My humor was more effective with older people than people my age, and I mostly enjoyed old songs from the 70s and 80s. And how time passed so fast! Even after I sharply reduced the number of hours I slept each night by four to five hours, I was still always running through the subway.
South Korea’s “hurry hurry” (빨리빨리) culture seemed to fan into flame a spark of hastiness in my mind as I played catch up from thirty years behind. I had the marvelous experience of feeling the relativity of time, even though I had not actually traveled to another planet on a spaceship close to light speed.
A qualitative transformation occurred in my way of thinking from a socialist perspective toward a capitalist one. I would finish my day thinking that yesterday’s thoughts had been infinitely foolish while hoping that tomorrow I would laugh at my thoughts from today.
I felt with my whole body that six months living under capitalism was like my daily life under socialism. This was how much I felt that life in South Korea, at a physical level, demanded a lot.
I am sorry to people around the world who celebrate Christmas, but that day, I cursed Christmas
Amidst all this, I couldn’t decide how to accept everything, and I greeted Christmas abruptly, unready for its arrival.
It felt as if Christmas’s family atmosphere pushed against me ceaselessly. All this time, I had been busy and surrounded by numerous people, but suddenly, there was time to spare and I felt lonely. Paradoxically, I felt the same way as I had when I was desperate to leave North Korea.
To get rid of this feeling, I went to a movie theater alone. But with all the noise of people around me, my sense of alienation multiplied. I felt diminished as some couples around me secretively threw sharp glances.
In the end, I walked out in the middle of the movie – which I don’t even remember the name of – went home, and drank beer while watching soccer.
I am sorry to people around the world who celebrate Christmas, but that day, I cursed Christmas.
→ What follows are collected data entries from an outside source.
Calculated properties

Task: estimate the MGGAC result for Zn2GaPN4 in Pmn21.
Answer: m_e* 0.30 m0

Task: estimate the rVV10 result for ZrGeSSe3 in Cmc21 (remark: doubtful).
Answer: m_e* 0.44 m0

Task: estimate the mTASK result for SrPb2Se3 in Immm.
Answer: m_e* 0.22 m0

Q: What does r2SCAN give for Li2HfZr3N6 in Cm (remark: doubtful)?
A: The m_e* is 0.68 m0.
DFT results

Si2GeS6 (#43) by rSCAN (remark: doubtful: it includes the strain energy of another functional's geometry) -> energy of mixing ΔE_mix (reference states: GeS2 and SiS2, both in space group Fdd2) -3.881 meV per atom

First-principles data

At the r2SCAN+rVV10 level, pyridine adsorbed on a free monolayer of h-BN (molecular adsorption, coverage 0.74 nm⁻²) shows a shortest nonbonded distance from adsorbate N to surface B of 3.18 Å.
First-principles data

We ran r²SCAN on Cs3Mn4P3Cl2 (P4/mmm) and found that its density is 4.15 g/cm³, its energy above competing phases is 1 meV/atom and its cohesive energy is 3.50 eV/atom.
We ran GGA-PBE on Ce3B14 (#65) and found that its density is 5.29 g/cm³, its energy above competing phases is 112 meV/atom, its cohesive energy is 6.39 eV/atom and its states at Fermi level is 0.61 per eV per atom.
We ran r²SCAN on CuNi4Eu (#65) and found that its density is 8.96 g/cm³, its energy above competing phases is 25 meV/atom, its cohesive energy is 4.22 eV/atom and its states at Fermi level is 1.46 per eV per atom.
When CsNiO2 (Cmce) is calculated with r2SCAN+U, the density is 4.92 g/cm³ and the energy above competing phases is 47 meV/atom.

DFT results

Compound  Symmetry  System  Functional  Theoretical band-gap energy [eV]  experimental value
iodine monobromide (IBr)  No. 14  P = 4 GPa  HSE06+D3(BJ)  2.33  -
zirconium(IV) nitride (Zr3N4)  No. 166  (0001)-plane biaxial strain: +1.6%  GW (G0W0 from HSE06)  1.74  unstrained Zr3N4 (phase not stated): band gap 2.2 eV (approximate value)
ZrTa2CN2  No. 107  -  hybrid DFT (HSE06)  0.00  -
BeZnTeSe  P1  -  DD-RSH-CAM  2.91  -
NaICl2  C2/c  -1% biaxial strain in the (001) plane  PBE0  3.57  -
Cd2SePo  I-42d  -  vdW-DF2  0.00  -
kesterite copper zinc germanium sulfide  -  (100)-plane biaxial strain: +2%  DD-PBE0+SOC  1.59  unstrained Cu2ZnGeS4 (I-4): band gap 2.25 eV (single crystal, spectroscopic ellipsometry at room temperature)
boron nitride (BN)  No. 187  under uniaxial strain of -1.5% in the [1-100] direction  GFN1-xTB (tight binding)  4.01  unstrained BN (P-6m2): optical gap 6.04 eV (deep-UV cryogenic micro-photoluminescence of the exciton)
orthorhombic Sb2Se3  Pnma  -2% biaxial strain in the (100) plane  RS-DDH  1.18  unstrained Sb2Se3 (Pnma): band gap 1.2 eV (300 K)
Ru2AlGa  No. 123  -  r2SCAN+rVV10  0.00  -
Cs3AuI2  I4/mmm  -  DD-RSH-CAM  4.59  -
CuGe2Te3  No. 44  -  DFT (LDA)  0.00  -
YGeNO2  No. 74  -  DFT (r2SCAN)  2.04  -
ScCo2Sn  Fm-3m  at 10 GPa  DFT (LDA)  0.00  -
half-Heusler TiIrSb  -  -  hybrid DFT (HSE06)  1.73  optical gap 2.4 eV (diffuse reflectance)
Lu2ZnSb  No. 38  -  HISS+SOC  0.00  -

Truthfully, it was probably deep down a curse at the North Korean regime, which pushes so many of its ordinary citizens out of the country and makes them refugees.
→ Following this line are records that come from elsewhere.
crystal	case	method	remark	result
Si solutes at the symmetric Σ3 (111)[1-10] tilt boundary in bcc Mo	occupying Mo lattice sites, 5.82 solutes per nm²	r2SCAN + Landauer transport	this method missed its lab check on pure metals' clean boundaries; may not be converged	added area-specific resistance vs. the undoped boundary 0.745 fΩ m²; AR 1.53 fΩ m²; mean electron reflectance 64.9 %; Landauer G/A 0.4244 ×10¹⁵ S/m²
Cl-doped Σ5 (001) twist grain boundary of fcc Rh	occupying Rh lattice sites, 1.38 solutes per nm²	r2SCAN + Landauer transport	this method missed its lab check on pure metals' clean boundaries; may not be converged	added area-specific resistance vs. the undoped boundary 0.051 fΩ m²; AR 0.449 fΩ m²; mean electron reflectance 51.7 %; Landauer G/A 1.150 ×10¹⁵ S/m²
symmetric Σ5 [001] tilt grain boundary on the (310) plane of CsCl-type RuAl containing Cl in place of Al	3.55 solutes per nm² of boundary	r2SCAN + Landauer transport	this method missed its lab check on pure metals' clean boundaries; the functionals differ widely on the added resistance; may not be converged	added area-specific resistance vs. the undoped boundary 0.13 fΩ m²; AR 2.51 fΩ m²; mean electron reflectance 76.6 %; Landauer G/A 0.3054 ×10¹⁵ S/m²
Sn occupying Si sites at the (011) twin plane in C54 TiSi2	areal solute density 3.53 atoms/nm², lattice parameters ordered a < b < c	PBEsol + Landauer transport	the same calculation in r2SCAN missed its lab check on pure metals' clean boundaries; may not be converged	added area-specific resistance vs. the undoped boundary 0.177 fΩ m²; AR 0.960 fΩ m²; mean electron reflectance 37.0 %; Landauer G/A 0.3851 ×10¹⁵ S/m²
Mo at the Σ3(111)[1-10] coherent twin boundary in fcc Cu	occupying Cu lattice sites, 6.02 solutes per nm²	PBEsol + Landauer transport	the same calculation in r2SCAN missed its lab check on pure metals' clean boundaries; the solute hardly binds there; the solute's site lies off the boundary plane; may not be converged	added area-specific resistance vs. the undoped boundary 1.35 fΩ m²; AR 1.38 fΩ m²; mean electron reflectance 60.6 %; Landauer G/A 0.4400 ×10¹⁵ S/m²
Co substituting for Al at the (211) twin boundary in θ-CuAl2	1.36 solutes per nm² of boundary	LDA + Landauer transport	the same calculation in r2SCAN missed its lab check on pure metals' clean boundaries; may include another fault beside the boundary; what a magnetic solute adds depends strongly on the functional; the functionals differ on the solute's moment; may not be converged; its magnetic state is unsure	added area-specific resistance vs. the undoped boundary 0.176 fΩ m²; AR 1.03 fΩ m²; mean electron reflectance 50.6 %; Landauer G/A 0.4938 ×10¹⁵ S/m²
interstitial C at the asymmetric 52.2° grain boundary (3 -4 0)/(2 -11 10) (Σ75) in CsCl-type NiAl	site ranked 14 of 108 from the most stable by a learned potential, 0.81 solute atoms per nm²	r2SCAN + Landauer transport	this method missed its lab check on pure metals' clean boundaries; may depend on the cell's size; may not be converged	added area-specific resistance vs. the undoped boundary 0.043 fΩ m²; AR 0.766 fΩ m²; mean electron reflection probability for incidence from the (3 -4 0) grain 43.8 %; mean electron reflection probability for incidence from the (2 -11 10) grain 44.3 %; Landauer G/A 0.5761 ×10¹⁵ S/m²
interstitial-site H at the 70° asymmetric boundary joining (10 -6 -4 1) and (8 -6 -2 -9) grain surfaces in Ru (hcp)	site 58 of 112, sorted from most to least stable with an ML potential, 0.99 solute atoms nm⁻²	r2SCAN + Landauer transport	this method missed its lab check on pure metals' clean boundaries; it moved off that site as it relaxed	added area-specific resistance vs. the undoped boundary 0.008 fΩ m²; AR 0.767 fΩ m²; mean electron reflection probability for incidence from the (10 -6 -4 1) grain 51.9 %; mean electron reflection probability for incidence from the (8 -6 -2 -9) grain 57.7 %; Landauer G/A 0.7138 ×10¹⁵ S/m²
Cl substituting for Mo at the (112)[1-10] symmetric tilt grain boundary in C11b MoSi2	1.22 solute atoms per nm²	LAK + Landauer transport	the same calculation in r2SCAN missed its lab check on pure metals' clean boundaries; may not be converged; sensitive to the cell, as the crystal has few channels	added area-specific resistance vs. the undoped boundary 6.3 fΩ m²; AR 22.7 fΩ m²; mean electron reflectance 72.5 %; Landauer G/A 0.03196 ×10¹⁵ S/m²
L12 Al3Sc Σ5 (210)[001] symmetric tilt boundary with Mg replacing Sc	2.68 solutes per nm² of boundary	PBEsol + Landauer transport	the same calculation in r2SCAN missed its lab check on pure metals' clean boundaries; may not be converged	added area-specific resistance vs. the undoped boundary 0.64 fΩ m²; AR 2.12 fΩ m²; mean electron reflectance 55.1 %; Landauer G/A 0.2597 ×10¹⁵ S/m²
C at the asymmetric 104° grain boundary (2 -3 5)/(-1 0 -1) in MnP-type NiSi	lowest-energy structure located, 3.16 solutes per nm²	LAK + Landauer transport	the same calculation in r2SCAN missed its lab check on pure metals' clean boundaries; the solute changed the boundary's structure; a lower structure may exist; may depend on the cell's size; may not be converged	added area-specific resistance vs. the undoped boundary 0.31 fΩ m²; AR 2.32 fΩ m²; mean electron reflection probability for incidence from the (2 -3 5) grain 56.5 %; mean electron reflection probability for incidence from the (-1 0 -1) grain 59.5 %; Landauer G/A 0.2498 ×10¹⁵ S/m²
Mg at the Σ5 (210)[001] symmetric tilt grain boundary in fcc Ir	substituting for Ir, 1.21 solute atoms per nm²	PBEsol + Landauer transport	the same calculation in r2SCAN missed its lab check on pure metals' clean boundaries; may not be converged	added area-specific resistance vs. the undoped boundary 0.071 fΩ m²; AR 0.519 fΩ m²; mean electron reflectance 51.8 %; Landauer G/A 0.9969 ×10¹⁵ S/m²
Cu at the Σ5 (210)[001] symmetric tilt grain boundary in fcc Al	interstitial solute, areal density 5.61 nm⁻²	PBEsol + Landauer transport	the same calculation in r2SCAN missed its lab check on pure metals' clean boundaries; may not be converged	added area-specific resistance vs. the undoped boundary -0.011 fΩ m²; AR 0.375 fΩ m²; mean electron reflectance 35.9 %; Landauer G/A 0.9574 ×10¹⁵ S/m²
F at the asymmetric 61.9° grain boundary (1 -5 5)/(-7 -1 1) (Σ17) in fluorite CoSi2	lowest arrangement found, 3.96 solute atoms per nm²	r2SCAN + Landauer transport	this method missed its lab check on pure metals' clean boundaries; the solute changed the boundary's structure; a lower structure may exist; may not be converged	added area-specific resistance vs. the undoped boundary 0.45 fΩ m²; AR 3.42 fΩ m²; mean electron reflection probability for incidence from the (1 -5 5) grain 73.3 %; mean electron reflection probability for incidence from the (-7 -1 1) grain 73.0 %; Landauer G/A 0.2138 ×10¹⁵ S/m²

I decided then: I would never foolishly spend holidays at home alone.
After that, I traveled whenever a holiday approached – alone or together with someone. It is one way to enjoy a holiday. But even the prescription of traveling was inadequate to completely fill the emptiness that was hidden deep inside of me.
One day, it occurred to me that there must be people other than myself who do not like Christmas or holidays. I asked friends who had come from North Korea like me. I was right. They felt the same pain that I felt, but they had simply not expressed it out loud.
Now I can shout “Merry Christmas!” and it does not feel awkward
We spent last Christmas together, and it was fun. We became family for one another. The toast we made while listening to Christmas bells together was not at all frivolous in meaning. We drank to the health of parents and siblings who were left in North Korea and to their happiness in the new year. We shared memories.
Then we promised that we would spend the next Christmas together.
This year, we have a new plan. This Christmas, we want to visit schools that defector children attend. Among these children, there are many who came to South Korea alone, without parents or relatives.
We want to go to these schools and give and receive comfort. We are going to sing Christmas carols and share delicious food together. If the snow has deeply piled up, we are going to make a snowman.
The friends with whom I spent last Christmas and their boyfriends or girlfriends will join. New friends will also be there. All these hearts will envelop and hold one another.
Now I can shout “Merry Christmas!” and it does not feel awkward. And I am looking forward to Christmas this year.
I am looking forward as well to the day when North Korean children can happily imagine Santa Claus riding a sleigh led by Rudolf and coming down the chimney carrying gifts.